In our case, $E_r$ will be graded, and the differential $d_r$ will have bidegree $(r,r-1)$, so we can view this is a grid of abelian groups with arrows, and we "take cohomology" to get access to the next "level" of arrows.

Our spectral sequence "converges" in the sense that for all $(a,b)$ eventually the differential coming into, and out of the $(a,b)$ spot is zero. So in our case, we are using the spectral sequence associated to the total complex of that diagram.
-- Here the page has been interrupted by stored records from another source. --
Simulation summary

Ga3AlSe2S2 in P3m1 | LDA | hole mass (harmonic mean over directions) 0.452 m_e
Na₂NbO₄Tl in I4̄2m, +2% biaxial strain in the (110) plane | mBJ | hole mass (harmonic mean over directions) 2.386 m_e
MgZnS2 in Pmc21, -2.4% uniaxial strain along [010] | TASK | hole mass (harmonic mean over directions) 0.780 m_e
C₅FeS₅ in C2/c | r²SCAN | hole mass (harmonic mean over directions) 2.042 m_e
CsF₄P in C2 | LDA (remark: doubtful) | hole mass (harmonic mean over directions) 5.138 m_e
Ba₂Na₂O₂S₄U in P1̄, +3.6% uniaxial strain along [001], other dimensions held | r²SCAN | hole mass (harmonic mean over directions) 1.675 m_e
chromium diphosphide in P6̄m2 | r²SCAN (remark: doubtful: the gap is so narrow that the bands may be inverted) | hole mass (harmonic mean over directions) 0.584 m_e
BaGa₄O₇ in Pmn2₁ | r²SCAN | hole mass (harmonic mean over directions) 2.541 m_e
LaNbO4 in I41/amd | EV93 (remark: doubtful) | hole mass (harmonic mean over directions) 1.866 m_e
Rb2InGaAs2O in Cm, at 3 GPa | WC (remark: doubtful) | hole mass (harmonic mean over directions) 0.346 m_e
Cd₅HgS₃Te₃ in Cm, +1.6% biaxial strain in the (001) plane, other dimensions held | r²SCAN | hole mass (harmonic mean over directions) 0.243 m_e | mean in-plane stress, positive in tension 1.597 GPa
lead molybdate in I4₁/amd | r2SCAN+rVV10 | hole mass (harmonic mean over directions) 0.590 m_e
CI₂La₂ in P3̄m1 | r2SCAN+D3(BJ) | hole mass (harmonic mean over directions) 1.655 m_e | shear modulus (Hill average) 15.60 GPa | Young's modulus (Hill average) 40.07 GPa | elastic constant C11 80.32 GPa | elastic constant C12 31.63 GPa
Ca₅O₁₅Sb₃Ta in P3m1 | mBJ | hole mass (harmonic mean over directions) 2.022 m_e
naphthalene (C₁₀H₈), at 0.5 GPa | rVV10 | hole mass (harmonic mean over directions) 2.256 m_e
AgNi2IO6 in R3 | r²SCAN (remark: not the ground state; doubtful) | hole mass (harmonic mean over directions) 2.096 m_e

Computed values

With HSE06, we obtain for a Si dangling bond (backed by three O) with added NH2 near the interface of SiO2 on Si(001) (3.1 Å into the amorphous SiO2 from interface 1) (remark: one site in one model; the site was built around H, so may be tight; a lower structure may be missing; not checked against measurements) a binding energy (positive if bound) relative to a free NH2 radical (charge 0 before and after) of 5.27 eV, a binding energy (positive if bound) relative to a free NH2 radical (Fermi level at the VBM of Si) of 5.01 eV, a binding energy (positive if bound) relative to a free NH2 radical (Fermi level at mid-gap of Si) of 5.27 eV and a binding energy (positive if bound) relative to a free NH2 radical (Fermi level at the CBM of Si) of 5.27 eV.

First-principles data

Gd4Ba3O9 in R32 by r²SCAN -> maximum sphere-projected spin moment 6.83 Bohr magnetons, mean spin-splitting energy over the uppermost 1 eV of the occupied bands 0.010 eV, avg. spin splitting (CBM to CBM + 1 eV) 0.004 eV, energy of the lowest competing magnetic order relative to the lowest altermagnetic order 0.2 meV per magnetic atom
SnNaCs2OF5 in I4mm by r2SCAN shifted to the HSE06 gap -> energy at which direct absorption first reaches 1 per micrometre 4.79 eV, calculated energy difference ΔE (absorption onset minus band gap) 0.16 eV, energy at which direct absorption first reaches 10 per micrometre 7.38 eV, direct absorption coefficient at 589 nm 0.00 per μm, limiting efficiency of a 0.5-micrometre-thick solar cell based on the direct absorption spectrum 0.0 %
Sc7CBr12 in R3 by r2SCAN+rVV10 -> elastic stiffness C15 -0.1 GPa
ZrScY2O in P4/mmm by r²SCAN -> magnetic moment per atom 0.00 μ_B/atom
Ba3Pt in Cmmm by r2SCAN+rVV10 (remark: elastically unstable) -> elastic stiffness C44 -6.6 GPa, elastic stiffness C55 5.8 GPa, elastic stiffness C66 11.7 GPa
Ti4La3BaO12 in P1 by r2SCAN+U -> electron effective mass for density of states calculations 2.4 m0, effective density of states in the conduction band at room temperature 9.6e+19 per cm³, splitting between the lowest CB and the next like-spin CB 0.07 eV, spin splitting between the conduction band edges 0.00 eV, mh* 4.7 m0, hole DOS mass mdh 3.9 m0
Hf6Ni2S in C2/m by r²SCAN -> ratio of absorption cross-section to particle volume for a small sphere suspended in water at wavelengths of 400 to 700 nm 15 μm²/μm³, ratio of absorption cross-section to particle volume for a small sphere suspended in water at wavelengths of 700 to 1350 nm 5.7 μm²/μm³
Ni2Co7 in P-31m by r²SCAN -> V/N 10.7 A^3/atom
Rb2Mg3O4 in C2/c by r2SCAN shifted to the HSE06 gap -> refractive index extrapolated to infinite wavelength 1.67, high-frequency dielectric constant 2.79, index of refraction at 589 nm 1.69, static electronic birefringence 0.013, double refraction for 589 nm light 0.014, constringence 40
C28H22CuN4O6 in P-1 by r2SCAN+rVV10 -> valence-band separation Ev1 − Ev2 within the VBM spin channel 0.23 eV, energy spacing ΔE between the α- and β-spin valence-band tops 0.16 eV
InMnF3 in Pm-3m by r2SCAN+U -> V/N 15.2 A^3/atom
AlB2-type ScB2 in P6/mmm by r²SCAN -> ρλ product along the least favorable axis 12.1 ×10⁻¹⁶ Ω m²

The general theorem we are using is that there is a spectral sequence with $E_0$ page just the double complex itself, with initial differentials the "down" arrows, and the $E_1$ page the cohomology with respect to these, with the $E_1$ differentials the "across" arrows induced on cohomology. Then there are the (more opaque) later pages and higher differentials. Now if your double complex had exact rows, by swapping the roles of across/down, we see that this different $E_1'$ page is zero, which tells us that the cohomology of the total complex is zero, so in our original spectral sequence, everything will need to cancel out eventually. This is a lot of generalities, and I'm not justifying these assertions really, but part of the charm is that you don't need to know how the inner parts work necessarily to use spectral sequences, like how you don't need to understand how an engine works to be able to drive.
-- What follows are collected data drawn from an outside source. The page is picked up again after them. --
{"formula": "AgK2P", "sg": "Cmcm, No. 63", "case": "absolute temperature 300 K", "xc": "r²SCAN+rVV10", "frequency at 50% cumulative lattice thermal conductivity for 100 nm grains [cm⁻¹]": 52, "frequency at 90% cumulative lattice thermal conductivity for 100 nm grains [cm⁻¹]": 119}
{"formula": "AgWSbO6", "sg": "P-31c", "xc": "r2SCAN", "strongest IR peak position [cm⁻¹]": 472, "intensity of the strongest IR band [km/mol]": 3301, "total infrared absorption intensity [km/mol]": 8406, "wavenumber of the highest-lying longitudinal polar phonon [cm⁻¹]": 688}
{"formula": "Fe2NiSi", "sg": "F-43m", "xc": "r2SCAN", "phonon free energy at 50 K [meV per atom]": 45, "phonon free energy at 100 K [meV per atom]": 43, "phonon free energy at 200 K [meV per atom]": 33, "phonon free energy at 298 K [meV per atom]": 12, "phonon free energy at 600 K [meV per atom]": -91, "phonon free energy at 1000 K [meV per atom]": -286}
{"formula": "double perovskite O6ScSr2Ta", "sg": "P21/c, No. 14", "case": "absolute temperature 600 K", "xc": "r2SCAN", "κL along a [W/mK]": 2.0, "LTC along the b-axis [W/mK]": 2.1, "c-axis lattice thermal conductivity [W/mK]": 2.0}
{"formula": "CsH4LiN2O6S2", "sg": "P-1, No. 2", "case": "conduction electrons", "xc": "r²SCAN + spin-orbit coupling", "Seebeck coefficient at 300 K and a carrier concentration of 1e+18 cm⁻³ [μV K⁻¹]": -412, "Seebeck coefficient at 300 K and a carrier concentration of 1e+19 cm⁻³ [μV K⁻¹]": -220, "Seebeck coefficient at 300 K and a carrier concentration of 1e+20 cm⁻³ [μV K⁻¹]": -72}
{"formula": "FeOF", "sg": "Pnma", "case": "at 600 K", "xc": "r²SCAN+U", "κph [W/mK]": 3.8, "phonon thermal conductivity of the isotopically pure crystal [W/mK]": 3.8, "lattice thermal conductivity at a grain size of 100 nm [W/mK]": 3.2, "lattice thermal diffusivity [mm²/s]": 1.2, "volumetric heat capacity at constant volume [MJ/(m³ K)]": 3.23, "specific-heat-weighted anharmonic phonon linewidth in percent of frequency": 6.5}
{"formula": "O19Sr8V6", "sg": "C2, No. 5", "xc": "r²SCAN+U", "one-dimensional r.m.s. amplitude of vibration of strontium atoms at 298 K [Å]": 0.079, "one-dimensional r.m.s. amplitude of vibration of vanadium atoms at 298 K [Å]": 0.059, "one-dimensional r.m.s. amplitude of vibration of oxygen atoms at 298 K [Å]": 0.089}
{"formula": "FeO6OsSr2", "sg": "Fm-3m, No. 225", "xc": "r²SCAN+U", "V/N [Å^3/atom]": 12.2}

So lets see what this looks like in your diagram. First, we take global sections, and the long exact sequence in cohomology to get the first diagram, I've drawn the relevant part only. I've also simplified the notation, and am using $A,B,C$ to mean the global sections of these sheaves. Then we have the zeroth, first, and second pages of the spectral sequence, using $A'$ to mean cohomology with respect to the previous differential.
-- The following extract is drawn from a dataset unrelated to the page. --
Calculated properties

In2Ag3Ca2 [No. 12] was studied in r2SCAN meta-GGA, where its per-atom electron population of the occupied Ag(4d) states equals 9.8, its centroid of the occupied Ag 4d PDOS (EF = 0) equals -4.95 eV, its per-atom electron population of the occupied In(5s) states equals 1.6, its centroid of the occupied In 5s PDOS (EF = 0) equals -5.41 eV, its per-atom electron population of the occupied In(5p) states equals 2.9 and its centroid of the occupied In 5p PDOS (EF = 0) equals -1.95 eV. CuCa2Sr3 [No. 71] was studied in r2SCAN meta-GGA, where its mean net atomic charge of Sr from Bader analysis equals 0.99 e, its mean net atomic charge of Ca from Bader analysis equals -0.48 e and its mean net atomic charge of Cu from Bader analysis equals -2.00 e. Within r2SCAN meta-GGA, Zn2AuTa [No. 99] is found to have a ⟨ε2^inter⟩ (800–2500 nm) of 28. MnGe6Se8 [No. 148] was studied in r2SCAN+rVV10, where its saturation magnetization equals 0.095 T. Within r2SCAN meta-GGA, AlGaCu2Y [No. 129] is found to have a mean net atomic charge of Y from Bader analysis of 1.72 e, a mean net atomic charge of Cu from Bader analysis of -1.26 e, a mean net atomic charge of Ga from Bader analysis of -0.38 e and a mean net atomic charge of Al from Bader analysis of 1.18 e. TiAgTeO6 [No. 15] was studied in HSE06 hybrid DFT, where its calculated band gap Eg equals 1.90 eV. GaRh6Cr5 [No. 71] was studied in r2SCAN meta-GGA, where its ρλ figure of merit along the worst transport axis equals 19.8 ×10⁻¹⁶ Ω m². Within r2SCAN+rVV10, Rb2SiTeSe2 [No. 12] is found to have an energy above the convex hull of 1 meV per atom, a cohesive energy per atom of 3.43 eV per atom, a calculated density of 3.84 g/cc and an energy of formation including the spin-orbit interaction of -1.027 eV per atom.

We know that everything eventually cancels out, and this will occur for us on the third page, since then all differentials are zero. So the $d_2$ differentials are all isomorphisms. For instance, we see that $A'',B'',C'',H^1(A)''$ are all zero already on this page. Now to actually answer your question, note that if $H^1(D)'$ and $H^1(B)''$ are zero, then we have the differentials out of $F'$ and $F''$ are both trivial, so we have $F'=F''=0$. This then implies that your original map was surjective on the global sections of $F$. This is implied if both $B$ and $D$ are flasque, but one could use these less clear but more precise weaker conditions too. One may also note here that this is a totally general technique, and more generally proves all the basic homological lemmas very quickly, and tells you how to discover them yourself for more exotic diagrams.